* What to produce *
Set out exactly, and with nothing added, the line containing "MgLa2Y in P4mm" and every line after it through the final line of the data.

* Excerpts from a dataset *
:::
Calculated properties

| formula | symmetry | method | remark | bulk-to-shear modulus ratio | longitudinal sound velocity [km s⁻¹] | transverse elastic wave velocity v_t [km s⁻¹] | Debye-averaged speed of sound [km s⁻¹] | θ_Debye [K] | lower limit of lattice thermal conductivity [W/m·K] |
|---|---|---|---|---|---|---|---|---|---|
| Mg5NbRh6 | Cmmm | r²SCAN | metallic, and in good metals electrons carry most of the heat | 1.97 | 5.55 | 3.05 | 3.40 | 412 | 1.1 |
* YZnAl in P63/mmc, -3.6% biaxial strain in the (0001) plane, other dimensions held: DFT-PBEsol strain energy Es 39.21 meV per atom, average in-plane normal stress (+ tensile, − compressive) -9.187 GPa
* Ca3V2O8 in C2/m, -2.25% uniaxial strain along [010], other dimensions held: PET-OMat-S (machine-learned potential) strain energy Es 3.088 meV per atom, tension-positive uniaxial stress -3.230 GPa
* NaHCl2 in Pnnm, +4.5% uniaxial strain along [010]: vdW-DF-cx strain energy Es 2.557 meV per atom, tension-positive uniaxial stress 0.886 GPa
* Y3TaO7 in Cmcm, -3% biaxial strain in the (010) plane, other dimensions held: PET-OMat-S (machine-learned potential) strain energy Es 30.26 meV per atom, average in-plane normal stress (+ tensile, − compressive) -12.86 GPa
* face-centered cubic Ni, +1% biaxial strain in the (110) plane: SevenNet-0 (machine-learned potential) strain energy Es 2.520 meV per atom, average in-plane normal stress (+ tensile, − compressive) 3.727 GPa
* ordered Ti0.5Zr0.5O2 in C2/m, +1.5% uniaxial strain along [001]: PET-OMat-S (machine-learned potential) strain energy Es 1.464 meV per atom, tension-positive uniaxial stress 2.272 GPa
* Co2Cu5Al in R-3m, +1.5% uniaxial strain along [0001], other dimensions held: EAM (force field) strain energy Es 1.727 meV per atom, tension-positive uniaxial stress 2.984 GPa
* Ba5SnS6 in C2/m, +1.5% biaxial strain in the (100) plane: DFT-r2SCAN strain energy Es 2.868 meV per atom, average in-plane normal stress (+ tensile, − compressive) 1.021 GPa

Simulation summary

Within DFT-r2SCAN, Li2AgAsSe4 in #121 is found to have a volume of 24.3 Å³/atom.

Mg4Co3IrSn4 in #121 was studied in DFT-PBEsol, where its volume equals 18.2 Å³/atom.

ZrPtNi4 in #216 was studied in DFT (LDA), where its volume equals 12.2 Å³/atom.

Within DFT-HSE06, HgMgZn2Te4 in #6 is found to have a volume of 31.6 Å³/atom.

Hf2NbB6 in #191 was studied in OFR2, where its volume equals 9.6 Å³/atom.

Within DFT-PBEsol, Cs3SnSb3 in #8 (remark: doubtful: it relaxed to a cell whose proportions differ from the given one's by over 8%) is found to have a volume of 43.4 Å³/atom.

TaCo2Al in Fm-3m was studied in DFT-r2SCAN, where its volume equals 13.0 Å³/atom.

Within DFT-PBEsol, Pt4Cu in I4/m is found to have a volume of 14.4 Å³/atom.

Within DFT-PBEsol, GdAg2 in I4/mmm is found to have a volume of 21.0 Å³/atom. As measured, it has a volume of 21.84 Å³/atom (diffraction).

Within MACE-MPA-0 (machine-learned potential), CrFePt6 in #123 is found to have a volume of 15.0 Å³/atom.

Within MACE-MPA-0 (machine-learned potential), Ta3Mo in #129 is found to have a volume of 17.6 Å³/atom.

CoNiAl12 in #2 was studied in MEAM (force field), where its volume equals 15.3 Å³/atom.

InGa2B2P5 in #160 was studied in DFT-PBEsol, where its volume equals 17.5 Å³/atom.

Within PET-OMat-S (machine-learned potential), Y2Ni6AlTl3 in #12 is found to have a volume of 17.4 Å³/atom.

Within GFN1-xTB (tight binding), Sn3Ge2 in #44 is found to have a volume of 28.9 Å³/atom.

NaOsF6 in #5 was studied in DFT-PBEsol, where its volume equals 14.9 Å³/atom.

MgLa2Y in P4mm was studied in SevenNet-0 (machine-learned potential), where its volume equals 32.7 Å³/atom.

Mg2ZrPb in #123 was studied in DFT-r2SCAN, where its volume equals 22.0 Å³/atom.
:::
* Solution to this exercise *
MgLa2Y in P4mm was studied in SevenNet-0 (machine-learned potential), where its volume equals 32.7 Å³/atom.

Mg2ZrPb in #123 was studied in DFT-r2SCAN, where its volume equals 22.0 Å³/atom.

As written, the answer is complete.